**WHAT YOU NEED TO DO**
The entries below contain a line with "under 6 GPa" and a line with "constant a 7.350". Quote exactly those two lines and all lines between them.

Saved entries

►

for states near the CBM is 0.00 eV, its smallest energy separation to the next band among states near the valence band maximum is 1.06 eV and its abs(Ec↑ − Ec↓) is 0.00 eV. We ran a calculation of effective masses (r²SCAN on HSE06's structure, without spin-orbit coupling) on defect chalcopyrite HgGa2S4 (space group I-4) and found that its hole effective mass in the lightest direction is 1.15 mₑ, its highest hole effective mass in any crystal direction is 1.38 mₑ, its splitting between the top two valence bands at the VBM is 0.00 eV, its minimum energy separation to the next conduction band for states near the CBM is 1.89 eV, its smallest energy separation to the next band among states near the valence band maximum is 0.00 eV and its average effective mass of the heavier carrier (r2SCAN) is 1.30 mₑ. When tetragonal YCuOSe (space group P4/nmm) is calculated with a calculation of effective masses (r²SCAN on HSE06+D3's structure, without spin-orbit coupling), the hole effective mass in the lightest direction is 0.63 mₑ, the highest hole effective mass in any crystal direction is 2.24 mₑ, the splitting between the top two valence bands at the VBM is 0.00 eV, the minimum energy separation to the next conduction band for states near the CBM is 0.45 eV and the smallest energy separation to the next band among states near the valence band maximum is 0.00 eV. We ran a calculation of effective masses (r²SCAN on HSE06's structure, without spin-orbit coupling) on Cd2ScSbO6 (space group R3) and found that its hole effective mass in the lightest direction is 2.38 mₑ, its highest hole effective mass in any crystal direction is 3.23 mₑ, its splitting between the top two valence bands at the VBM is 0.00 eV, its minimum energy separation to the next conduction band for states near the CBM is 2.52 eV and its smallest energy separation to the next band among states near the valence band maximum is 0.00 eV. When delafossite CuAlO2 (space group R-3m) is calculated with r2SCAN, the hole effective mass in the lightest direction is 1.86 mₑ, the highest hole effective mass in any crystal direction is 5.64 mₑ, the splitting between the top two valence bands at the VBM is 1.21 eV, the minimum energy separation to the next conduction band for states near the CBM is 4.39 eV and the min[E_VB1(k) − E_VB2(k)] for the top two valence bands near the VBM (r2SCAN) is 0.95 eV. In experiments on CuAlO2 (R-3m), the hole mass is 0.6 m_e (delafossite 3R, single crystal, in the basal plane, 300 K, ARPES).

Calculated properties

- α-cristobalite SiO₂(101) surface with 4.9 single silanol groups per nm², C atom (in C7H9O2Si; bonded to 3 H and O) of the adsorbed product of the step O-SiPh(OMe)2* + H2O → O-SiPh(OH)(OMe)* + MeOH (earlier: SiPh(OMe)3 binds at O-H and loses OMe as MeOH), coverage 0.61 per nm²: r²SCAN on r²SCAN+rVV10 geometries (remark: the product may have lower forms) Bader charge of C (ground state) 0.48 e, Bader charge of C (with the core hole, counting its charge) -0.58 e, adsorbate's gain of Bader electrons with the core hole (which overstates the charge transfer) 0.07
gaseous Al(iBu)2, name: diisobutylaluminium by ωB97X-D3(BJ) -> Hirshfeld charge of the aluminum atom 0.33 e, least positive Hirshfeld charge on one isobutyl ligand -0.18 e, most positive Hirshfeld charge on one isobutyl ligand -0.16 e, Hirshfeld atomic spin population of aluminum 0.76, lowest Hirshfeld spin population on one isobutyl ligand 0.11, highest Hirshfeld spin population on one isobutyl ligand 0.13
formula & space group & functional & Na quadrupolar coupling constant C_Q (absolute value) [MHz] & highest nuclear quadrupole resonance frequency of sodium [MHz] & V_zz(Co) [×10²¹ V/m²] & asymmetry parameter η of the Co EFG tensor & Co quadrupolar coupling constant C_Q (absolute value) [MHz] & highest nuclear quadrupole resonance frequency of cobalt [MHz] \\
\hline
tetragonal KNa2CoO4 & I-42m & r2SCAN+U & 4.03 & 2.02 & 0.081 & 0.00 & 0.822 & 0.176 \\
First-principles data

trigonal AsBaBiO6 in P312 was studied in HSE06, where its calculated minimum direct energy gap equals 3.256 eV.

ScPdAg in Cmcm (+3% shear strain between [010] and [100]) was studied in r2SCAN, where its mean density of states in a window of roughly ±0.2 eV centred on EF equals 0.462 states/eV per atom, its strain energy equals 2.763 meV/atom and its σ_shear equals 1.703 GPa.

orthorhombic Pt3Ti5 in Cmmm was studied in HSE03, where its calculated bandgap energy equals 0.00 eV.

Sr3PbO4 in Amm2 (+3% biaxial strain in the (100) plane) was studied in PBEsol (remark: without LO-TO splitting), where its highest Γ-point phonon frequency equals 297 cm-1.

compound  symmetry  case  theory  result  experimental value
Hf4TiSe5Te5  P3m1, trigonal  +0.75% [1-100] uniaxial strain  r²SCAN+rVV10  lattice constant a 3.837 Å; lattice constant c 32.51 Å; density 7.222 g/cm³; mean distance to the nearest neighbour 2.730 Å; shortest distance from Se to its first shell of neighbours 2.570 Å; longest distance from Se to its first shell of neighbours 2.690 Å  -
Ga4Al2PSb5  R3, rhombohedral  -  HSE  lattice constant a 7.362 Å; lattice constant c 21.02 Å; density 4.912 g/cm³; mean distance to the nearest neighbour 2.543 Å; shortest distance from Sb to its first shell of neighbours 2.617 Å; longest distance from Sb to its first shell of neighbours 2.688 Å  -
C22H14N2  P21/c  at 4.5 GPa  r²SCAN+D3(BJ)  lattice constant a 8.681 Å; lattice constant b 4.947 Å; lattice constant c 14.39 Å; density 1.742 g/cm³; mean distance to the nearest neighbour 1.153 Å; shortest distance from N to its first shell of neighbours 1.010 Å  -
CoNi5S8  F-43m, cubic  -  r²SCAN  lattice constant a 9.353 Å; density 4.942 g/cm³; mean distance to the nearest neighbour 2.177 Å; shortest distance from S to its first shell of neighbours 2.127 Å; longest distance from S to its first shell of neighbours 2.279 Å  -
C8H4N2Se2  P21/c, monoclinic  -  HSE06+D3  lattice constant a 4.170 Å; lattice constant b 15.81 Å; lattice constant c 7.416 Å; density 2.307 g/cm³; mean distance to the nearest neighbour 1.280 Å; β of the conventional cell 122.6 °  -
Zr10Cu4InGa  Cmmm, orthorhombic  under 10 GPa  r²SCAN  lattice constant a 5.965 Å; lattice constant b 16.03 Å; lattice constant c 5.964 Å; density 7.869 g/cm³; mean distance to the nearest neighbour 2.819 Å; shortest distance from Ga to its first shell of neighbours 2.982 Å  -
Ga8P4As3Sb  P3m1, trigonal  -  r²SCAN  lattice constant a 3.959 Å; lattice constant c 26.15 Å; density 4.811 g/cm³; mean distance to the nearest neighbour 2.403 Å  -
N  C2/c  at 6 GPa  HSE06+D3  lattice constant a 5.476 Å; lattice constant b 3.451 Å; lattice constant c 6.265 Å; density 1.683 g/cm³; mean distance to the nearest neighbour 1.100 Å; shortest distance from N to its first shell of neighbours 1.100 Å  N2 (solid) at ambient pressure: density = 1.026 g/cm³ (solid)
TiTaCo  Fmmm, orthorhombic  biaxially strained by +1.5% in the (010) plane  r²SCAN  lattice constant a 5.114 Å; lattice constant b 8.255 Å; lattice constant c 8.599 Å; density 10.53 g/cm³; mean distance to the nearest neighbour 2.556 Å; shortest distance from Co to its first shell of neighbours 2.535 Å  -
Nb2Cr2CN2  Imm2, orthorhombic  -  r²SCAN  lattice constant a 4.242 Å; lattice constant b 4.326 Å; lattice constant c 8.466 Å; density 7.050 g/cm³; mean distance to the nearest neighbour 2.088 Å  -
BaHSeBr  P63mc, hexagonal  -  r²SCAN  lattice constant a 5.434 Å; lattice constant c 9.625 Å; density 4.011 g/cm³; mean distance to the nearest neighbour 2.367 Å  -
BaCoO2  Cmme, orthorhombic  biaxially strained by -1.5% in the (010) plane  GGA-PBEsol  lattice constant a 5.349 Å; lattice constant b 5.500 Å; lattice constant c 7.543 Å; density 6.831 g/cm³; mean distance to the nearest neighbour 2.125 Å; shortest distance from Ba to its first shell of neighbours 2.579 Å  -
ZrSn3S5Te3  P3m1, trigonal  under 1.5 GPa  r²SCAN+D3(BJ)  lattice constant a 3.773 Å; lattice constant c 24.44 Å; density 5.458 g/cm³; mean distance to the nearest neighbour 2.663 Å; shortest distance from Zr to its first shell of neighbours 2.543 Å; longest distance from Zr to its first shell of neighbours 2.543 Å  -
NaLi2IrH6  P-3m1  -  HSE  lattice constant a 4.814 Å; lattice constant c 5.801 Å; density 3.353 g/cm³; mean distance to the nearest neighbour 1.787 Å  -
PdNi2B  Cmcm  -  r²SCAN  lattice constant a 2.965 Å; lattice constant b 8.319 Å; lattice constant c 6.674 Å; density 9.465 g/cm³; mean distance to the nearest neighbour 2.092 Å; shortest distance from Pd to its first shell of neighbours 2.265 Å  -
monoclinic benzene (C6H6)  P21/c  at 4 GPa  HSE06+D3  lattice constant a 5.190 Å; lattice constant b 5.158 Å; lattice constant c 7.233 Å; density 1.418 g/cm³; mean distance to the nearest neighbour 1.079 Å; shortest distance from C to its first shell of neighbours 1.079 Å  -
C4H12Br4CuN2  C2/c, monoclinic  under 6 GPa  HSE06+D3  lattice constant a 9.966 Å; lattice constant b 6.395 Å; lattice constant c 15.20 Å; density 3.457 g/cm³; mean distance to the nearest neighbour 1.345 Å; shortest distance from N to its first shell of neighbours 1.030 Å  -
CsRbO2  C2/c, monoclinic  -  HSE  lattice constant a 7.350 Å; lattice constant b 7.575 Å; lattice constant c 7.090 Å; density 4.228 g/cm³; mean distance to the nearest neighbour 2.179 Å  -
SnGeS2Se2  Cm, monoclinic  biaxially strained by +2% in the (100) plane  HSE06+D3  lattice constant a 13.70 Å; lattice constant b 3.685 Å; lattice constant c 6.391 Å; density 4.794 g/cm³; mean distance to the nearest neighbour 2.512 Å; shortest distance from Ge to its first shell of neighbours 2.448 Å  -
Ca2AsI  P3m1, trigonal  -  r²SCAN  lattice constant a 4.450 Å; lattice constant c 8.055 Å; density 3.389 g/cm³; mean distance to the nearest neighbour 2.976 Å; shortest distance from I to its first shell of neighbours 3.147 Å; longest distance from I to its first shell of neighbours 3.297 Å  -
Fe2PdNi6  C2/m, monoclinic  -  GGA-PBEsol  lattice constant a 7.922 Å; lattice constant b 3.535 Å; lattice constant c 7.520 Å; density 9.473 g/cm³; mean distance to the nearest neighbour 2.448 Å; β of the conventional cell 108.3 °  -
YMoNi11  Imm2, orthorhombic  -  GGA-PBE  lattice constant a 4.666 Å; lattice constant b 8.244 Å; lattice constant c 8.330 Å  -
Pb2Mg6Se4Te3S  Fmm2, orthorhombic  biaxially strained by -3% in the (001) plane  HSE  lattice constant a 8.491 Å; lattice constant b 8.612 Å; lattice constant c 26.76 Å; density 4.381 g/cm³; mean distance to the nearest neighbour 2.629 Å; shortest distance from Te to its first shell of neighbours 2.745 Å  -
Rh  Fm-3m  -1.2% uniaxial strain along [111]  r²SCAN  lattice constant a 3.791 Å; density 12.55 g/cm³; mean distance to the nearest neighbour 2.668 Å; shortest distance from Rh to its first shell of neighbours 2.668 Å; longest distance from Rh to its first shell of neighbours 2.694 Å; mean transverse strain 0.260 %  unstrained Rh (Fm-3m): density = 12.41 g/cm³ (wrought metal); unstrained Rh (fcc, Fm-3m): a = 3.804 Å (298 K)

◄

**ANSWER AREA**
C4H12Br4CuN2  C2/c, monoclinic  under 6 GPa  HSE06+D3  lattice constant a 9.966 Å; lattice constant b 6.395 Å; lattice constant c 15.20 Å; density 3.457 g/cm³; mean distance to the nearest neighbour 1.345 Å; shortest distance from N to its first shell of neighbours 1.030 Å  -
CsRbO2  C2/c, monoclinic  -  HSE  lattice constant a 7.350 Å; lattice constant b 7.575 Å; lattice constant c 7.090 Å; density 4.228 g/cm³; mean distance to the nearest neighbour 2.179 Å  -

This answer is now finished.